[antlr-interest] double NOT removal during tree parsing?

Fri May 29 02:09:28 PDT 2009

Halo,

I'm writing a SQL grammar. I've decided to create a basic AST and then
to optimize it a little bit during the tree parsing. One of the
optimizations is to remove two consequent NOT nodes in a condition
subtree. My naive implementation is this:

condition
	:	^(OR condition condition)
	|	^(AND condition condition)
	|	(^(NOT ^(NOT .))) => ^(NOT ^(NOT condition)) -> condition
	|	^(NOT condition)
	|	predicate ;

predicate
	:	^(comparisonOperator expression expression)

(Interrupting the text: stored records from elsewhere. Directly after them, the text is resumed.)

Calculated properties

compound	symmetry	system	theory	remark	result	measured
Y3Ru2Zn4	C2/m	+2% biaxial strain in the (001) plane	r²SCAN	-	a 11.07 Å; unit cell dimension b 4.218 Å; lattice parameter c 8.432 Å; ρ_calc 6.812 g cm⁻³; mean nearest-neighbor separation 2.669 Å; shortest Y nearest-neighbour distance 2.876 Å	-
Mo2Ga2C	P63/mmc, hexagonal	+1.6% uniaxial strain along [0001]	r²SCAN	-	a 3.033 Å; lattice parameter c 18.26 Å; ρ_calc 7.837 g cm⁻³; mean nearest-neighbor separation 2.269 Å; shortest C nearest-neighbour distance 2.119 Å; maximum first-shell bond length around carbon 2.119 Å	unstrained Mo2Ga2C (P63/mmc): a = 3.031, c = 18.11 Å
ε-Ti2N	P42/mnm	+2.4% biaxial strain in the (110) plane	r²SCAN	-	a 4.974 Å; lattice parameter c 3.100 Å; ρ_calc 4.755 g cm⁻³; mean nearest-neighbor separation 2.083 Å; shortest Ti nearest-neighbour distance 2.056 Å; maximum first-shell bond length around titanium 2.128 Å	unstrained Ti2N (P42/mnm): density = 4.91 g/cm³ (X-ray density); unstrained Ti2N (rutile, P42/mnm): a = 4.945, c = 3.034 Å
Zn5In2S8	I-4m2, tetragonal	+1.6% uniaxial strain along [110]	HSE06	-	a 7.768 Å; lattice parameter c 10.95 Å; ρ_calc 4.088 g cm⁻³; mean nearest-neighbor separation 2.347 Å; shortest S nearest-neighbour distance 2.314 Å; maximum first-shell bond length around sulfur 2.513 Å	-
La6In2C	Fm-3m	at 1.5 GPa	r²SCAN	-	a 10.22 Å; ρ_calc 6.692 g cm⁻³; mean nearest-neighbor separation 2.762 Å; shortest C nearest-neighbour distance 2.518 Å; maximum first-shell bond length around carbon 2.518 Å; ΔV/V_0 -3.629 %	-
C5H3BrOS	P21/c, monoclinic	-	HSE06+D3	-	a 4.325 Å; unit cell dimension b 8.409 Å; lattice parameter c 17.21 Å; ρ_calc 2.028 g cm⁻³; mean nearest-neighbor separation 1.279 Å; lattice angle β of the conventional cell 91.37 °	a = 4.117, b = 8.493, c = 17.163 Å (single crystal, 100 K, single-crystal diffraction, on the paper's own axes)
IrPtPdSi3	P4mm, tetragonal	at 20 GPa	r²SCAN	-	a 2.789 Å; lattice parameter c 9.851 Å; ρ_calc 12.52 g cm⁻³; mean nearest-neighbor separation 2.556 Å; average Ir-site bond length (8 nearest neighbors) 2.541 Å	-
Ru3Pd3Al5Sn	Cmm2, orthorhombic	+0.5% biaxial strain in the (001) plane	r²SCAN	-	a 4.381 Å; unit cell dimension b 13.15 Å; lattice parameter c 5.975 Å; ρ_calc 8.452 g cm⁻³; mean nearest-neighbor separation 2.593 Å; shortest Al nearest-neighbour distance 2.552 Å	-
TeO2Br2	P4/mmm	-	r²SCAN	-	a 3.834 Å; lattice parameter c 8.197 Å; ρ_calc 4.402 g cm⁻³; mean nearest-neighbor separation 2.161 Å	-
RhSn4	P3121, trigonal	-	r²SCAN	-	a 6.835 Å; lattice parameter c 8.653 Å; ρ_calc 8.222 g cm⁻³; mean nearest-neighbor separation 2.763 Å; shortest Rh nearest-neighbour distance 2.730 Å; maximum first-shell bond length around rhodium 2.853 Å	a = 6.774, c = 8.614 Å (single crystal, single-crystal X-ray diffraction)
Mg2MnSe3	Imm2	-	PBEsol	-	a 4.180 Å; unit cell dimension b 12.47 Å; lattice parameter c 5.871 Å; ρ_calc 3.694 g cm⁻³; mean nearest-neighbor separation 2.525 Å; shortest Mn nearest-neighbour distance 2.498 Å	-
La2NiAl4Ge2	I4/mmm, tetragonal	-	r²SCAN	-	a 4.259 Å; lattice parameter c 19.97 Å; ρ_calc 5.409 g cm⁻³; mean nearest-neighbor separation 2.682 Å; shortest La nearest-neighbour distance 3.071 Å; maximum first-shell bond length around lanthanum 3.243 Å	-
Cu2CdSnS2Se2	P1	-	r²SCAN	-	a 5.711 Å; unit cell dimension b 5.727 Å; lattice parameter c 6.875 Å; ρ_calc 5.276 g cm⁻³; mean nearest-neighbor separation 2.382 Å	-
beta-oxygen	-	at 1 GPa	HSE06+D3	doubtful: the pseudopotential, basis or grid may have caused an error	a 3.256 Å; lattice parameter c 10.78 Å; ρ_calc 1.610 g cm⁻³; ΔV/V_0 -13.68 %	O2 (β, R-3m) at ambient pressure: a = 3.307, c = 11.256 Å, density = 1.495 g/cm³ (crystallographic)
Fe4CoPdNi2	I4/mmm, tetragonal	-	PBEsol	-	a 3.580 Å; lattice parameter c 14.25 Å; ρ_calc 9.203 g cm⁻³; mean nearest-neighbor separation 2.492 Å	-
WMg6	Fm-3m, cubic	-	r²SCAN	-	a 8.472 Å; ρ_calc 3.601 g cm⁻³; mean nearest-neighbor separation 2.995 Å	-
N (nitrogen)	Cmcm, orthorhombic	at 3 GPa	r²SCAN+D3(BJ)	-	a 4.253 Å; unit cell dimension b 5.409 Å; lattice parameter c 5.153 Å; ρ_calc 1.570 g cm⁻³	N2 (solid) at ambient pressure: density = 1.026 g/cm³ (solid nitrogen, cryogenic)
MnAu2Ag6	P-1	+2% uniaxial strain along [100]	PBEsol	-	a 4.077 Å; unit cell dimension b 6.277 Å; lattice parameter c 6.470 Å; ρ_calc 12.23 g cm⁻³; mean nearest-neighbor separation 2.814 Å; shortest Au nearest-neighbour distance 2.800 Å	-
chalcopyrite silver gallium telluride	-	-1% uniaxial strain along [110]	HSE06	-	a 6.342 Å; lattice parameter c 12.22 Å; ρ_calc 5.846 g cm⁻³; mean nearest-neighbor separation 2.676 Å; shortest Te nearest-neighbour distance 2.638 Å; maximum first-shell bond length around tellurium 2.793 Å	unstrained AgGaTe2 (chalcopyrite, I-42d): a = 6.301, c = 11.96 Å (298 K), density = 6.05 g/cm³ (X-ray)
Hg2ZnSb2	P3m1, trigonal	-0.5% biaxial strain in the (0001) plane	r²SCAN	-	a 4.361 Å; lattice parameter c 7.891 Å; ρ_calc 9.071 g cm⁻³; mean nearest-neighbor separation 2.864 Å; shortest Sb nearest-neighbour distance 2.759 Å; maximum first-shell bond length around antimony 3.141 Å	-
Fe3CoPt2Ni2	Pmmm	+0.75% uniaxial strain along [100]	PBEsol	-	a 3.681 Å; unit cell dimension b 3.662 Å; lattice parameter c 7.147 Å; ρ_calc 12.65 g cm⁻³; mean nearest-neighbor separation 2.550 Å; shortest Fe nearest-neighbour distance 2.539 Å	-
CS2 (carbon disulfide)	P42/mnm, tetragonal	at 4 GPa	HSE06+D3	-	a 4.766 Å; lattice parameter c 5.509 Å; ρ_calc 2.020 g cm⁻³; mean nearest-neighbor separation 1.535 Å; S-site bond distance averaged over the first neighbor shell 1.535 Å	CS2 (phase not stated) at ambient pressure: density = 1.5539 g/cm³ (157.5 K)
CdAl2O4 (cadmium aluminate)	P-42m, tetragonal	-	PBEsol	-	a 4.238 Å; lattice parameter c 5.119 Å; ρ_calc 4.160 g cm⁻³; mean nearest-neighbor separation 1.840 Å	-
In2W3O12	Pbcn	-1.5% biaxial strain in the (001) plane	HSE06	-	a 13.39 Å; unit cell dimension b 9.572 Å; lattice parameter c 9.916 Å; ρ_calc 5.084 g cm⁻³; mean nearest-neighbor separation 1.803 Å; shortest O nearest-neighbour distance 1.758 Å	In2W3O12 (Pbcn): a = 13.382, b = 9.614, c = 9.713 Å (diffraction, on the paper's own axes)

This works perfectly fine for simple conditions (NOT NOT pred). But
when the double NOT subtree is a part of a more complex condition (NOT
NOT pred1 AND pred2) the processing goes wrong. When debugging I see
the decisioning for the pred2 predicate is somehow sick. And even more
the incoming tokens are not those what I expect should come in (when
looking at the LT events).

To be more explaning, the condition is this: NOT NOT col1 < col2 AND
col3 > col4.
So the pred2 predicate states for col3 > col4. By the first parsing it
is transformed into: ^('>' col3 col4). When this is parsed by the tree
parser (after the double not optimization of NOT NOT col1 < col2) the
token '>' is consumed directly in the condition rule! And consecutive
token (LT event) is not "col3" but some completely different, let's
say X. With this X token the parser goes to predicate rule where it
fails, of course (NoViableAltException).

Do you see anything wrong in the stated tree grammar?

Regards,
Tomas